The mortgage interest deduction seems to be the everyone’s lovable fiscal scapegoat.  The mortgage interest deduction was almost abolished in 2010 as a means of increasing revenue after the recession.  And then again in 2012 it’s elimination was considered to increase revenue lost through sequestration.  This time the mortgage interest deduction is in Congress’ sights as a means of tax reform.

The mortgage interest deduction is a remnant of consumer interest deductions that were allowed when income tax was first collected.  It wasn’t until the 1980’s when most consumer interest deductions, such as credit card and auto loan interest, were eliminated (to reduce budget deficits after a deep recession).  The mortgage interest deduction survived in a limited form, which implemented a cap on the amount of an individual’s deductions.

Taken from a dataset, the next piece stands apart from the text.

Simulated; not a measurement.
{"material": "amorphous SiO₂/largely crystalline HfO₂ with an oxide layer of 50% In and 50% Li, at 3.6×10¹⁴ cations/cm²", "family": "thinner and thicker dipole layers between amorphous silica and largely crystalline hafnia", "design": {"dopant": "Li", "codopant": "In", "share": 50, "cations": 4}, "added_cations_1e14_per_cm2": {"In": 1.81, "Li": 1.81}, "method": "Learned potentials made this structure. NEP89 quenched the two films, and PET-MAD relaxed them, and then, with every mass set to 25 u, melted the middle of the stack at 5000 K, held it at 3200 K for 4.5 ps, cooled it to 1400 K in 9 ps and then to 100 K, and relaxed it. r²SCAN at 500 eV (PAW, Γ point, dipole correction) then relaxed it for up to 12 steps, towards 0.12 eV/Å. Atoms tagged 0 stayed where the potentials put them, and those tagged 2 moved as one body. The undoped stacks' and crystalline oxides' values were calculated beforehand in the DFT code, with the same PAW files. A threshold shift is the vacuum step of a blank, which is the same stack with a layer of HfO₂, less this stack's. The blank's layer has as many cations as this one. What HSE06 adds to the blank is taken from a blank with eight. No cell was tested for whether bonds still join the silica to the hafnia.", "check_against_measurements": "At this dose the method failed its check. With La, Al and Y, mean shifts from the blank were 0.165 V off, where predicting no shift gives 0.166, though the three came out in the measured order. From the stack with no layer, which wasn't the check's zero, they were 0.05 V off. The measured values were interpolated or scaled from other doses, and the other elements and quantities are unchecked at this one. No measured shift was compared for In. No measured shift was compared for Li.", "limits": "There is no silicon channel, gate metal or fixed charge, and the layer was put at the interface by hand. The potentials have no explicit long-range electrostatics. PET-MAD's energies favour large dipoles more than r²SCAN's do, so it probably exaggerates differences between layers. The slab's free faces can set its gap. The melt's height is fixed by an assumed volume for each oxide, which the added thickness mostly repeats.", "note": "This is one small glass. Its step scatters from glass to glass by 0.6 to 1.2 V, depending on the layer, so only the mean of many is a prediction. A state's shares are as the DFT code divides it among the atoms, and another division would give other shares.", "zero_of_the_shifts": "The blank only adds HfO₂ to HfO₂, which should shift nothing, yet its vacuum step lies 0.21 ± 0.05 V from that of the stack with no layer, for an unknown cause. So the zero of these shifts is unsure by about that much, and those from the blank were mostly more negative than the measured ones.", "threshold_shift_of_all_cells_V": {"mean": -0.477, "standard_error": 0.083, "cells": 128, "mean_from_the_stack_with_no_layer": -0.264}, "r2SCAN": {"vacuum_step_hafnia_less_silica_eV": -1.101, "slab_gap_eV": 3.478, "highest_filled_state_shares": {"Si": 0.0, "O": 0.96, "Hf": 0.03, "In": 0.01, "Li": 0.0}, "lowest_empty_state_shares": {"Si": 0.02, "O": 0.55, "Hf": 0.21, "In": 0.2, "Li": 0.02}, "threshold_shift_V": -0.051, "largest_force_left_eV_per_angstrom": 0.089, "dopants": {"In": {"effective_coordination_number": 5.27, "oxygen_bond_angstrom": 2.152, "share_of_its_oxygens_on_Si": 0.2, "share_of_its_oxygens_on_Hf": 0.9}, "Li": {"effective_coordination_number": 3.94, "oxygen_bond_angstrom": 2.027, "share_of_its_oxygens_on_Si": 0.62, "share_of_its_oxygens_on_Hf": 0.75}}, "Si_O_Si_bridges": 43, "oxygens_on_one_Si": 11, "O_O_bonds": 0}, "structure_from_the_learned_potentials": {"cell_angstrom": [10.5, 10.5, 28.0], "elements": "Si O O O O Si O Si O O O O O O O O Si O O O O Si Si O Si Si Si Si O O O O O O O O O Si O O O Si Si O O O Si O Si Si Si Si O O Si O O O O O O O Si Si O O Si Si O Si O O Hf O O O Hf O O Hf O Hf Hf Hf O O O Hf Hf Hf O O O O O O O O O O O Hf O Hf Hf O O O Hf Hf O Hf O Hf O O O O O Hf Hf O O O O O Hf O O O O Hf Hf O Hf O O O O O O O Hf Hf O In In Li Li O O O", "tags": "11111001100110100000000001110111011111111100100110011011011010110000000121211111112121121212121212212222112111111121222221222111221221112222122211111111", "positions_angstrom": [[2.522, 9.783, 11.23], [6.812, 4.549, 12.105], [9.196, 7.324, 13.769], [2.352, 8.206, 10.908], [3.922, 10.385, 10.632], [8.188, 0.898, 7.078], [1.486, 5.811, 5.429], [5.783, 0.554, 13.169], [1.523, 4.537, 13.718], [5.612, 6.841, 7.426], [10.018, 4.666, 8.688], [8.485, 3.477, 10.443], [7.529, 3.057, 14.255], [2.063, 1.444, 8.049], [8.612, 9.34, 10.808], [3.98, 1.221, 6.1], [5.26, 0.381, 6.671], [0.76, 6.857, 7.744], [5.217, 0.581, 8.272], [10.128, 4.132, 6.182], [8.543, 2.496, 7.405], [6.962, 6.324, 8.224], [1.515, 7.2, 6.338], [6.756, 0.891, 6.266], [4.861, 9.972, 9.38], [1.858, 6.719, 11.254], [9.735, 2.449, 10.761], [8.413, 10.434, 12.036], [9.312, 0.175, 6.104], [8.667, 9.94, 13.565], [8.635, 6.157, 11.199], [2.954, 6.069, 12.215], [3.102, 7.544, 6.552], [0.491, 6.725, 12.103], [6.896, 0.496, 12.02], [2.221, 10.079, 12.784], [6.227, 9.364, 9.957], [1.109, 3.133, 13.059], [1.393, 0.024, 10.356], [10.366, 1.803, 9.406], [6.706, 5.439, 9.597], [3.824, 2.766, 13.553], [1.259, 4.335, 6.143], [4.125, 8.691, 8.687], [1.645, 5.788, 9.96], [7.865, 5.227, 7.359], [2.407, 1.551, 6.419], [9.214, 4.82, 13.264], [7.649, 4.468, 13.54], [0.943, 5.465, 8.566], [9.067, 4.085, 7.437], [7.731, 9.174, 9.424], [0.596, 2.145, 14.262], [0.387, 9.993, 7.968], [9.52, 6.3, 12.573], [1.913, 1.286, 16.852], [1.448, 0.438, 5.723], [9.326, 1.217, 11.713], [4.035, 4.345, 13.721], [7.754, 7.709, 8.657], [0.318, 3.267, 11.656], [8.077, 10.421, 8.423], [7.7, 4.881, 10.76], [2.852, 5.631, 13.806], [0.643, 8.482, 5.786], [5.111, 9.277, 6.347], [0.287, 9.986, 6.345], [4.492, 8.036, 7.23], [2.027, 2.975, 5.685], [0.948, 0.635, 8.969], [1.867, 4.512, 7.646], [2.529, 2.374, 12.65], [8.41, 9.66, 21.032], [8.929, 6.224, 18.776], [4.529, 9.653, 22.519], [8.069, 2.58, 18.978], [1.038, 1.392, 18.702], [6.395, 0.693, 14.714], [3.408, 9.99, 15.483], [2.459, 6.175, 17.095], [8.417, 9.684, 18.97], [4.751, 7.974, 18.517], [0.575, 0.898, 22.129], [1.928, 0.536, 14.483], [7.295, 0.911, 20.749], [0.823, 7.326, 17.302], [6.9, 5.642, 14.373], [5.826, 0.906, 22.143], [4.557, 8.506, 14.786], [3.167, 6.144, 21.038], [3.707, 7.748, 16.706], [1.72, 9.646, 22.557], [5.988, 6.544, 17.817], [4.529, 6.148, 22.52], [5.325, 3.864, 16.237], [1.721, 6.143, 22.557], [6.392, 8.41, 15.434], [6.974, 6.16, 22.571], [1.724, 2.645, 22.556], [3.249, 6.343, 18.876], [4.579, 4.403, 20.555], [0.577, 7.896, 22.134], [4.575, 0.901, 20.557], [0.576, 4.396, 22.133], [3.631, 2.604, 17.053], [5.048, 1.974, 12.899], [4.532, 2.655, 22.512], [3.475, 2.076, 14.996], [6.804, 2.324, 15.945], [9.707, 8.22, 18.389], [2.533, 4.234, 16.702], [6.913, 0.622, 18.571], [5.511, 1.718, 17.491], [9.092, 4.187, 18.442], [9.822, 0.91, 20.545], [2.822, 2.415, 18.906], [9.826, 7.905, 20.55], [4.579, 7.896, 20.56], [9.779, 9.66, 22.503], [5.826, 4.406, 22.145], [8.412, 6.159, 21.038], [1.927, 6.527, 14.976], [7.297, 7.908, 20.752], [6.975, 2.657, 22.565], [6.972, 9.657, 22.562], [0.514, 9.93, 18.373], [6.463, 5.462, 16.318], [5.926, 9.525, 18.242], [2.048, 0.896, 20.741], [9.78, 6.154, 22.511], [7.918, 0.787, 16.741], [8.41, 2.66, 21.034], [3.165, 9.647, 21.04], [3.264, 9.449, 18.891], [7.88, 9.662, 15.369], [0.824, 9.63, 15.36], [9.824, 4.408, 20.549], [2.053, 7.895, 20.748], [7.297, 4.413, 20.754], [2.049, 4.396, 20.743], [0.11, 3.039, 17.951], [9.783, 2.656, 22.505], [5.828, 7.903, 22.147], [3.165, 2.648, 21.035], [4.215, 6.649, 14.231], [0.153, 7.696, 15.123], [2.176, 9.449, 17.131], [5.35, 5.629, 13.063], [0.878, 3.059, 16.052], [4.97, 9.67, 13.21], [7.928, 4.168, 16.765], [9.027, 8.418, 16.472]]}, "structure_after_r2SCAN": {"cell_angstrom": [10.5, 10.5, 28.0], "elements": "Si O O O O Si O Si O O O O O O O O Si O O O O Si Si O Si Si Si Si O O O O O O O O O Si O O O Si Si O O O Si O Si Si Si Si O O Si O O O O O O O Si Si O O Si Si O Si O O Hf O O O Hf O O Hf O Hf Hf Hf O O O Hf Hf Hf O O O O O O O O O O O Hf O Hf Hf O O O Hf Hf O Hf O Hf O O O O O Hf Hf O O O O O Hf O O O O Hf Hf O Hf O O O O O O O Hf Hf O In In Li Li O O O", "tags": "11111001100110100000000001110111011111111100100110011011011010110000000121211111112121121212121212212222112111111121222221222111221221112222122211111111", "positions_angstrom": [[2.516, 9.733, 11.205], [6.824, 4.436, 12.065], [9.167, 7.197, 13.788], [2.328, 8.159, 10.876], [3.918, 10.357, 10.633], [8.188, 0.898, 7.078], [1.486, 5.811, 5.429], [5.798, 0.346, 13.129], [1.569, 4.39, 13.671], [5.612, 6.841, 7.426], [10.018, 4.666, 8.688], [8.495, 3.44, 10.397], [7.553, 2.873, 14.171], [2.063, 1.444, 8.049], [8.661, 9.276, 10.762], [3.98, 1.221, 6.1], [5.26, 0.381, 6.671], [0.76, 6.857, 7.744], [5.217, 0.581, 8.272], [10.128, 4.132, 6.182], [8.543, 2.496, 7.405], [6.962, 6.324, 8.224], [1.515, 7.2, 6.338], [6.756, 0.891, 6.266], [4.861, 9.972, 9.38], [1.854, 6.676, 11.267], [9.726, 2.405, 10.739], [8.456, 10.346, 12.002], [9.312, 0.175, 6.104], [8.772, 9.824, 13.503], [8.626, 6.101, 11.199], [2.963, 6.044, 12.229], [3.102, 7.544, 6.552], [0.488, 6.664, 12.127], [6.921, 0.33, 11.997], [2.232, 9.98, 12.766], [6.231, 9.356, 9.937], [1.143, 2.988, 13.017], [1.394, 0.008, 10.35], [10.354, 1.783, 9.377], [6.71, 5.425, 9.587], [3.84, 2.584, 13.478], [1.259, 4.335, 6.143], [4.125, 8.691, 8.687], [1.637, 5.75, 9.97], [7.865, 5.227, 7.359], [2.407, 1.551, 6.419], [9.231, 4.7, 13.216], [7.676, 4.3, 13.489], [0.943, 5.465, 8.566], [9.067, 4.085, 7.437], [7.736, 9.166, 9.411], [0.638, 1.998, 14.223], [0.387, 9.993, 7.968], [9.512, 6.205, 12.569], [1.945, 1.074, 16.782], [1.448, 0.438, 5.723], [9.302, 1.172, 11.676], [4.065, 4.165, 13.608], [7.754, 7.709, 8.657], [0.326, 3.183, 11.636], [8.077, 10.421, 8.423], [7.699, 4.83, 10.733], [2.902, 5.462, 13.773], [0.643, 8.482, 5.786], [5.111, 9.277, 6.347], [0.287, 9.986, 6.345], [4.492, 8.036, 7.23], [2.027, 2.975, 5.685], [0.948, 0.635, 8.969], [1.867, 4.512, 7.646], [2.545, 2.24, 12.561], [8.461, 9.402, 20.979], [8.967, 5.974, 18.718], [4.58, 9.395, 22.465], [8.105, 2.331, 18.923], [1.085, 1.144, 18.652], [6.45, 0.474, 14.653], [3.452, 9.795, 15.444], [2.514, 5.959, 17.05], [8.46, 9.429, 18.918], [4.81, 7.745, 18.475], [0.626, 0.64, 22.076], [1.938, 0.36, 14.496], [7.346, 0.653, 20.695], [0.858, 7.069, 17.273], [6.94, 5.459, 14.348], [5.878, 0.648, 22.089], [4.61, 8.306, 14.757], [3.218, 5.886, 20.984], [3.757, 7.548, 16.673], [1.772, 9.388, 22.503], [6.013, 6.302, 17.752], [4.581, 5.889, 22.466], [5.357, 3.603, 16.155], [1.773, 5.885, 22.503], [6.445, 8.233, 15.378], [7.026, 5.901, 22.517], [1.776, 2.386, 22.502], [3.292, 6.103, 18.826], [4.631, 4.145, 20.501], [0.629, 7.638, 22.08], [4.627, 0.643, 20.504], [0.628, 4.138, 22.079], [3.69, 2.363, 16.994], [5.056, 1.76, 12.857], [4.584, 2.397, 22.458], [3.486, 1.896, 14.925], [6.872, 2.097, 15.874], [9.741, 7.967, 18.34], [2.606, 4.016, 16.662], [6.971, 0.386, 18.509], [5.573, 1.482, 17.422], [9.124, 3.935, 18.388], [9.874, 0.652, 20.492], [2.874, 2.156, 18.845], [9.878, 7.646, 20.496], [4.631, 7.637, 20.507], [9.831, 9.401, 22.45], [5.877, 4.148, 22.091], [8.464, 5.901, 20.984], [1.982, 6.363, 14.938], [7.349, 7.649, 20.699], [7.026, 2.399, 22.511], [7.023, 9.399, 22.508], [0.564, 9.692, 18.32], [6.474, 5.207, 16.265], [5.974, 9.29, 18.182], [2.1, 0.638, 20.688], [9.832, 5.896, 22.458], [7.974, 0.549, 16.673], [8.462, 2.402, 20.98], [3.217, 9.389, 20.986], [3.314, 9.207, 18.856], [7.962, 9.446, 15.29], [0.859, 9.417, 15.328], [9.875, 4.15, 20.495], [2.104, 7.636, 20.694], [7.348, 4.155, 20.7], [2.1, 4.137, 20.689], [0.152, 2.797, 17.916], [9.834, 2.398, 22.452], [5.879, 7.645, 22.093], [3.216, 2.389, 20.981], [4.293, 6.415, 14.267], [0.196, 7.485, 15.096], [2.232, 9.217, 17.095], [5.392, 5.465, 13.021], [0.957, 2.866, 16.04], [4.992, 9.456, 13.16], [7.956, 3.921, 16.711], [9.071, 8.207, 16.431]]}, "run_times": ["melt and quench of 2 cells with the learned potential PET-MAD, 64 runs (152 atoms): 3,425 to 6,943 s each on 4 vCPUs (AMD EPYC, Intel Xeon).", "r²SCAN relaxation, 128 runs (152 atoms): 103 to 882 s each on 16 vCPUs (AMD EPYC, Intel Xeon).", "HSE06 single point, 4 runs (152 atoms): 341 to 690 s each on 16 vCPUs (AMD EPYC, Intel Xeon)."]}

The mortgage interest deduction is again embattled.  Reporting by AP’s Marcy Gordon reveals the divide in eradicating the MID (GOP eyes popular tax breaks to finance overhaul;, September 18, 2017).  The MID is viewed by some as a middle-class mainstay that is a political hot potato.  While others see the MIS as an antiquated subsidy that can be removed as part of a major tax plan.  However, the likelihood of totally abolishing the MID is slim because of the political fallout.  More likely to occur is something akin to what happened in the 1980’s, which was a narrowed version that limited deductions.  Speaker of the House, Paul Ryan hinted that the current $1million cap could be further reduced, by saying “We could change that limit — I suppose.”

Over the decades, the mortgage interest deduction has been criticized by some as poor economic policy. Those who argue against the mortgage interest deduction claim that it doesn’t increase homeownership.  They also claim that the MID is a subsidy that artificially inflates home prices, and is used mostly by the wealthy.  Additionally, the enticement of receiving a MID at the end of the year is used to encourage home buyers to buy homes that they really can’t afford.  A recent study by Jonathon Gruber (known to many as the architect of Obamacare), et al, produced results that mimics the assertions of the mortgage interest deduction critics’ (Do People Respond to the Mortgage Interest Deduction? Quasi-Experimental Evidence from Denmark; National Bureau of Economic Research, Inc; Working Paper 23600, July 2017).

Proponents of the mortgage interest deduction, such as the National Association of Realtors, and the National Association of Home Builders, claim that the MID encourages homeownership and makes it affordable for many.

As a witness in the September 13th Senate Finance Committee Hearing on Individual Tax Reform, Iona Harris (chair of NAR’s Federal Taxation Committee) testified that limiting or abolishing the mortgage interest deduction could actually have the unintended consequence of increasing taxes on millions of “middle class homeowners,” while “putting the value of their homes at risk.”

Ms. Harris stated:

“…it is estimated that American homeowners already pay well over 80 percent of all federal income taxes53 percent of individuals claiming the itemized deduction for real estate taxes in 2014 earned less than $100,000.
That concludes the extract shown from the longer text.